### What this task involves
Every line containing "sheet" should be copied out. Go through the entries and find them.

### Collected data
=-=-=-=-=

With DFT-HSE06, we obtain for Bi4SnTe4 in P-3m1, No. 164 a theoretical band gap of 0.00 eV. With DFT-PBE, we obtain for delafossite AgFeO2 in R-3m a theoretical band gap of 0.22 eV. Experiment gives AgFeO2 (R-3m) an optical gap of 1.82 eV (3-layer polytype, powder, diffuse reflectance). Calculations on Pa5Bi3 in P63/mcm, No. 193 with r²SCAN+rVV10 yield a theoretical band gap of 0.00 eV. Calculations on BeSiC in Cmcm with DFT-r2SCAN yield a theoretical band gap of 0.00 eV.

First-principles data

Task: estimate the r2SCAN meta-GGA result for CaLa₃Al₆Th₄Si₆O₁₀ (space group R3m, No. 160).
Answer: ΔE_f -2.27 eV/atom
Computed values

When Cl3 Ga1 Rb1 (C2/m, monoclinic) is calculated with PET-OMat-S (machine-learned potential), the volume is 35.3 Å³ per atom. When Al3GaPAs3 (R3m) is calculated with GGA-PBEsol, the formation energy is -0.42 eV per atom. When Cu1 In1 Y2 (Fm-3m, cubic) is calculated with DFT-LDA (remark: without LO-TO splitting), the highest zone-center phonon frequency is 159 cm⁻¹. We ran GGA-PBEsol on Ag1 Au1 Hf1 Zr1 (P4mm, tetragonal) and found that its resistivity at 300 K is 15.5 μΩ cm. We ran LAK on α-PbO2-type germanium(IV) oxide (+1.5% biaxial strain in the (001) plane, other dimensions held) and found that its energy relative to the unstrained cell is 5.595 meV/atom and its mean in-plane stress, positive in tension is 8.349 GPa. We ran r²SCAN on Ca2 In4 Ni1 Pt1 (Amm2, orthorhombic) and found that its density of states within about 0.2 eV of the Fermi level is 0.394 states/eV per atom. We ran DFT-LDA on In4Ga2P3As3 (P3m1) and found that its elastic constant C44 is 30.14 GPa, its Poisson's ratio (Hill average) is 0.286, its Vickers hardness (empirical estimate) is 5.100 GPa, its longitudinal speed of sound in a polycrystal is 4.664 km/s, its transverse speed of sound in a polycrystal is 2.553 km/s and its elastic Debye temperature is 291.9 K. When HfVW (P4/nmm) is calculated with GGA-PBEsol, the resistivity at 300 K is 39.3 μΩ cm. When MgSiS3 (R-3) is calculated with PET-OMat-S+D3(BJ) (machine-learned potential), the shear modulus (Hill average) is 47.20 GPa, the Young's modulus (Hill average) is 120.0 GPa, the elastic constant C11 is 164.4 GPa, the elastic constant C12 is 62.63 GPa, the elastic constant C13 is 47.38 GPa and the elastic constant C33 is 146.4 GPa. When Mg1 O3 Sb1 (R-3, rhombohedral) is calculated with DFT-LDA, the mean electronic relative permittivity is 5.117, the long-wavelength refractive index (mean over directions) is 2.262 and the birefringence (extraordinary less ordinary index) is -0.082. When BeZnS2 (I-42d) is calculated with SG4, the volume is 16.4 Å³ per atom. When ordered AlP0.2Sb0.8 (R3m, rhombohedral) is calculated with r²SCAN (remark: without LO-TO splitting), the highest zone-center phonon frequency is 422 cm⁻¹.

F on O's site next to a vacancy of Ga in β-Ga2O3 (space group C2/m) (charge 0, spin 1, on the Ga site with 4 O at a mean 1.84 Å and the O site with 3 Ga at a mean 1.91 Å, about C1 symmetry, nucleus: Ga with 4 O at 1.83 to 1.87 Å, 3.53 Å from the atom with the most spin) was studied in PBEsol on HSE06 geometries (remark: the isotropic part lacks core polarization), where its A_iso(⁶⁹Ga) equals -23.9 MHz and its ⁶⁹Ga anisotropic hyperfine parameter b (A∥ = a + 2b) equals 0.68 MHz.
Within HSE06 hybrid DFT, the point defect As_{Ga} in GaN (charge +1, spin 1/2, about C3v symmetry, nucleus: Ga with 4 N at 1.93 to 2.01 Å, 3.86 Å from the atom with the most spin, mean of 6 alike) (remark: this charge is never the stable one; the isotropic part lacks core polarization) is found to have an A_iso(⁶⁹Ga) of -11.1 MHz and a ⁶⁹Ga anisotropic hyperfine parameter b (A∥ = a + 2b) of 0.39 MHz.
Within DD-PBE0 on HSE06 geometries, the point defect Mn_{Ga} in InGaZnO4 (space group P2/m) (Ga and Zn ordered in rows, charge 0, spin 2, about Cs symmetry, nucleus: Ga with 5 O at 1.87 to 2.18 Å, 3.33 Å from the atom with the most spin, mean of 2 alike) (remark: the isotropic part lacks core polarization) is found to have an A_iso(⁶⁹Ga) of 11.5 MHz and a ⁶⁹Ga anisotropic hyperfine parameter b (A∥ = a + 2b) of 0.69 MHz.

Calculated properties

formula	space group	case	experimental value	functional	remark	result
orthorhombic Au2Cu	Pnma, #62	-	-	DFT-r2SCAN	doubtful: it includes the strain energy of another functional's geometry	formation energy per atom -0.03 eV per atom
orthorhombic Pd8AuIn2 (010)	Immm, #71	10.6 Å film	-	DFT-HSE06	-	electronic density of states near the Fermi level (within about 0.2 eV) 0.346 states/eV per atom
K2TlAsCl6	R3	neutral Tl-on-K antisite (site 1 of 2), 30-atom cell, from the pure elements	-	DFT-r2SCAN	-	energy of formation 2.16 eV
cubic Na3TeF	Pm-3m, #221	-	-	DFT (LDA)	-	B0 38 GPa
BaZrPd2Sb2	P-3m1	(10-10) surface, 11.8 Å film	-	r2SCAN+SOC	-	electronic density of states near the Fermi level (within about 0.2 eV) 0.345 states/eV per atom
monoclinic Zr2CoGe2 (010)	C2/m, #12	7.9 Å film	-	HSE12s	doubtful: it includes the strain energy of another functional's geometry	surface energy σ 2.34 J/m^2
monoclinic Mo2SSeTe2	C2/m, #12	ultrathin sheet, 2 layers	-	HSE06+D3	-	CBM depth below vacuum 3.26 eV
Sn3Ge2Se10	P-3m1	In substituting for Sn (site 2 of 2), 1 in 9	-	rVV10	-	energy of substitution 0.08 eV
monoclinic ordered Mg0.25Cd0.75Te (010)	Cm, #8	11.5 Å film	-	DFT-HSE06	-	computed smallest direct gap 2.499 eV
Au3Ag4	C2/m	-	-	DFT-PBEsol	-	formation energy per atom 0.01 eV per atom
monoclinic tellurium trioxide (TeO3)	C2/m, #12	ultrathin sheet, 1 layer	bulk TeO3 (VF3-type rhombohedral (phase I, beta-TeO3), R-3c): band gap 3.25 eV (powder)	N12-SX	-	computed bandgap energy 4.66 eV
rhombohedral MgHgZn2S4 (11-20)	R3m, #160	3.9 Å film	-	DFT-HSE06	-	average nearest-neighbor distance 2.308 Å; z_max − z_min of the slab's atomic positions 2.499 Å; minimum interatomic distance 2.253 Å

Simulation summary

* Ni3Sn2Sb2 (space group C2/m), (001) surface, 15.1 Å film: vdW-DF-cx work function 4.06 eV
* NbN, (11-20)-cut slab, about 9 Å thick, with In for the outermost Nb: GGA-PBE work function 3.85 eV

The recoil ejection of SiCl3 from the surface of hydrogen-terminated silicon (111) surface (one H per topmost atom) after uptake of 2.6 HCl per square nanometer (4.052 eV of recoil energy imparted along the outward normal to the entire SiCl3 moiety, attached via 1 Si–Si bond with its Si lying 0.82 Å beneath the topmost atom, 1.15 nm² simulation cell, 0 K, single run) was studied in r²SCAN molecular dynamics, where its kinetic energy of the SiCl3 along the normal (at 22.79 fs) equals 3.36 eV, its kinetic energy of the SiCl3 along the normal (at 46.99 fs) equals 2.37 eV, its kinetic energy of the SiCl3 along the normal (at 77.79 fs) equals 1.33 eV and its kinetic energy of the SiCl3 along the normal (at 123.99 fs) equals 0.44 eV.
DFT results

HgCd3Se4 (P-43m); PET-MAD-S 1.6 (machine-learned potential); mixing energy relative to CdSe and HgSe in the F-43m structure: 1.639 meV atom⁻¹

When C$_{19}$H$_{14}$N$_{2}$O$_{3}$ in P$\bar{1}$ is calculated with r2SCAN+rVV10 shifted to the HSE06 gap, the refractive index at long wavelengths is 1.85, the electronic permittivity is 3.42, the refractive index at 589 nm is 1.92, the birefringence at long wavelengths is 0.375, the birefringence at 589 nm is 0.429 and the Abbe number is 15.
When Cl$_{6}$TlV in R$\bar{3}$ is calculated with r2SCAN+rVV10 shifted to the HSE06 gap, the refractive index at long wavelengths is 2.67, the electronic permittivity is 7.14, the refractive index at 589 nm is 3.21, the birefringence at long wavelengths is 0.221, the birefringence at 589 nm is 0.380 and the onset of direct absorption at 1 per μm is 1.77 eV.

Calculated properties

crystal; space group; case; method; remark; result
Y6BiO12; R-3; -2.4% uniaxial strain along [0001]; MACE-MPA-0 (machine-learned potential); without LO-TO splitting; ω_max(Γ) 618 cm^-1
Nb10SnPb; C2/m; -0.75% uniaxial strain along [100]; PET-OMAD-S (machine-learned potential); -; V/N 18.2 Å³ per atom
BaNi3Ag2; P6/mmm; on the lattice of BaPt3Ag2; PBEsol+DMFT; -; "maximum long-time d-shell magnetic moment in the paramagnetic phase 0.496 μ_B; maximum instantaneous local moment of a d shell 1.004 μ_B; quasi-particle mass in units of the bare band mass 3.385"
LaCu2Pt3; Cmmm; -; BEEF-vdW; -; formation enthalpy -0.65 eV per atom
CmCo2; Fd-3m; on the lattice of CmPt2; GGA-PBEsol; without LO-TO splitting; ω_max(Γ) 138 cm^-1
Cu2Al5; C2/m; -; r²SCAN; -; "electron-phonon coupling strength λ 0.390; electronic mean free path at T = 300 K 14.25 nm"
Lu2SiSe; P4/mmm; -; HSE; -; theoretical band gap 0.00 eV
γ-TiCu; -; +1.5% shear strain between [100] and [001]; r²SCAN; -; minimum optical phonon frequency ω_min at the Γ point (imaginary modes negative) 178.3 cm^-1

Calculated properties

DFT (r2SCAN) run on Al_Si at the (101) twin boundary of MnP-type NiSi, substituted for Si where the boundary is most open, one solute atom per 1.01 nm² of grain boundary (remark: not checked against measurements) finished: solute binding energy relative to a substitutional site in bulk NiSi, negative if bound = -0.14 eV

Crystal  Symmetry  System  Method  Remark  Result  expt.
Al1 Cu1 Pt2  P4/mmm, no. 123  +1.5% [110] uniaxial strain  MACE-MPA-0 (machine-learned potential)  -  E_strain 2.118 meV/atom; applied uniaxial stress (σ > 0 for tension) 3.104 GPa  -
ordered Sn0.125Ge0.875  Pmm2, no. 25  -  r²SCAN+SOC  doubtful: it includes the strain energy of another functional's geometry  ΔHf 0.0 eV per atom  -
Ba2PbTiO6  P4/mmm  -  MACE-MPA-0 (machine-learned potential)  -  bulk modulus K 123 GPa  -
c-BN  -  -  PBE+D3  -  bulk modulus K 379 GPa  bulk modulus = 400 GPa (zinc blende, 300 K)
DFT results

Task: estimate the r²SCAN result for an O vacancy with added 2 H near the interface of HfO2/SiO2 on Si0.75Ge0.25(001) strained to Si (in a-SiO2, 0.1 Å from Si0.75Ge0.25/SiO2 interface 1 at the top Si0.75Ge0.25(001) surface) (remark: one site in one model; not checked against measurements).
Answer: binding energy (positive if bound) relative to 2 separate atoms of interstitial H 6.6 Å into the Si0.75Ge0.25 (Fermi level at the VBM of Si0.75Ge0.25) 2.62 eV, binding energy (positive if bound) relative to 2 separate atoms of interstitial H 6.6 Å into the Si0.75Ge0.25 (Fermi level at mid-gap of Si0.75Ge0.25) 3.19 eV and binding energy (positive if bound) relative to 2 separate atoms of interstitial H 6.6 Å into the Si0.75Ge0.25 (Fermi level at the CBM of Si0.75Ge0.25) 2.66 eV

=-=-=-=-=

### Answer
monoclinic Mo2SSeTe2	C2/m, #12	ultrathin sheet, 2 layers	-	HSE06+D3	-	CBM depth below vacuum 3.26 eV
monoclinic tellurium trioxide (TeO3)	C2/m, #12	ultrathin sheet, 1 layer	bulk TeO3 (VF3-type rhombohedral (phase I, beta-TeO3), R-3c): band gap 3.25 eV (powder)	N12-SX	-	computed bandgap energy 4.66 eV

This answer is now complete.